Court order calls for maps, data

PHILADELPHIA — State Senate President Pro Tempore Joe Scarnati said Wednesday he would not turn over any data requested by the Pennsylvania Supreme Court in the wake of the gerrymandering ruling that Republicans have asked the U.S. Supreme Court to review.

Last week, the state high court ruled that Pennsylvania’s congressional map was the product of unconstitutional gerrymandering and ordered the General Assembly to submit files “that contain the current boundaries of all Pennsylvania municipalities and precincts” by noon Wednesday.

In a letter to the court, lawyers for Scarnati, a Jefferson Republican, said he would not do so, repeating an argument they have made in the petition to the U.S. Supreme Court: The state court is overstepping its authority.

“In light of the unconstitutionality of the Court’s Orders and the Court’s plain intent to usurp the General Assembly’s constitutionally delegated role of drafting Pennsylvania’s congressional districting plan, Sen. Scarnati will not be turning over any data identified in the Court’s Orders,” the lawyers wrote.
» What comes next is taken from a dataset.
According to ML-r²SCAN+rVV10 shifted to the HSE06 gap, monoclinic C10H10BrN2O2V (C2/c) has a lowest photon energy with direct absorption coefficient α_dir ≥ 10 μm⁻¹ of 4.0 eV. According to ML-r²SCAN shifted to the HSE06 gap, KYP2O7 (P21/c) has a lowest photon energy with direct absorption coefficient α_dir ≥ 10 μm⁻¹ of 8.6 eV. According to ML-r²SCAN+rVV10 shifted to the HSE06 gap, triclinic C13H12BF2N3 (P-1) has a lowest photon energy with direct absorption coefficient α_dir ≥ 10 μm⁻¹ of 2.7 eV. At the ML-r²SCAN+U+rVV10 shifted to the HSE06 gap level, triclinic RbTlFe2Br8 (P-1) shows a lowest photon energy with direct absorption coefficient α_dir ≥ 10 μm⁻¹ of 3.0 eV. According to ML-r²SCAN shifted to the HSE06 gap, monoclinic SrAg2SiF8 (P2/m) has a lowest photon energy with direct absorption coefficient α_dir ≥ 10 μm⁻¹ of 7.6 eV. At the ML-r²SCAN shifted to the HSE06 gap level, triclinic Ta2Sb4O11 (P-1) shows a lowest photon energy with direct absorption coefficient α_dir ≥ 10 μm⁻¹ of 4.4 eV. According to ML-r²SCAN shifted to the HSE06 gap, trigonal Dy2Be5BNO8 (P3m1) has a lowest photon energy with direct absorption coefficient α_dir ≥ 10 μm⁻¹ of 6.5 eV. According to ML-r²SCAN shifted to the HSE06 gap, orthorhombic GaSnTaS5 (Pmn2_1) has a lowest photon energy with direct absorption coefficient α_dir ≥ 10 μm⁻¹ of 1.8 eV. According to ML-r²SCAN+rVV10 shifted to the HSE06 gap, tetragonal Ba2O3 (I4_1md) has a lowest photon energy with direct absorption coefficient α_dir ≥ 10 μm⁻¹ of 4.7 eV. At the ML-r²SCAN+rVV10 shifted to the HSE06 gap level, monoclinic Cs6Rb4Li5Y3Ga2Cl30 (C2/m) shows a lowest photon energy with direct absorption coefficient α_dir ≥ 10 μm⁻¹ of 6.2 eV. At the ML-r²SCAN shifted to the HSE06 gap level, rhombohedral Mg2EuV2O8 (R-3m) shows a lowest photon energy with direct absorption coefficient α_dir ≥ 10 μm⁻¹ of 1.5 eV. At the ML-r²SCAN shifted to the HSE06 gap level, rhombohedral Tl4Fe16Bi3Sb9O48 (R3) shows a lowest photon energy with direct absorption coefficient α_dir ≥ 10 μm⁻¹ of 3.2 eV. According to ML-r²SCAN+rVV10 shifted to the HSE06 gap, orthorhombic SrPtS2 (Cmcm) has a lowest photon energy with direct absorption coefficient α_dir ≥ 10 μm⁻¹ of 2.6 eV. At the ML-r²SCAN shifted to the HSE06 gap level, triclinic Na4Y4TlO10 (P-1) shows a lowest photon energy with direct absorption coefficient α_dir ≥ 10 μm⁻¹ of 2.4 eV. According to ML-r²SCAN+rVV10 shifted to the HSE06 gap, triclinic Si22H16O (P-1) has a lowest photon energy with direct absorption coefficient α_dir ≥ 10 μm⁻¹ of 2.9 eV. According to ML-r²SCAN shifted to the HSE06 gap, triclinic CsNaThNb2O8 (P-1) has a lowest photon energy with direct absorption coefficient α_dir ≥ 10 μm⁻¹ of 5.8 eV.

While Scarnati’s lawyers said in a footnote that the senator does not actually have the requested data, the refusal signals that Scarnati will not comply with any future requests that could help the court draw its own map, said Drew Crompton, the Senate Republicans’ top lawyer.

“They are trying to ready themselves to draw maps,” Crompton said, “and Senator Scarnati believes they don’t have the power to do that and we shouldn’t help them in that effort.”

Republican lawmakers, including Scarnati, have said the court order does not give them enough time to draw a new map, especially because the justices did not provide a full opinion when they released the order overturning the map. By imposing a tight timeline with little guidance, the Republicans argue, the court sets them up to fail, clearing the way for the justices to draw their own map.

By late Wednesday, nine days after its order overturning the map, the court had not yet released a promised opinion explaining what makes the current map unconstitutional. Without it, Republican lawmakers say, they are wary of drawing new congressional districts that could be struck down.

In a separate filing, a lawyer for the General Assembly wrote that lawmakers do not have the requested map files showing the current municipal boundaries because they are produced only once a decade as part of the redistricting process.

The court order gives lawmakers until Feb. 9 to pass a new map and send it to Wolf, who has until Feb. 15 to sign it.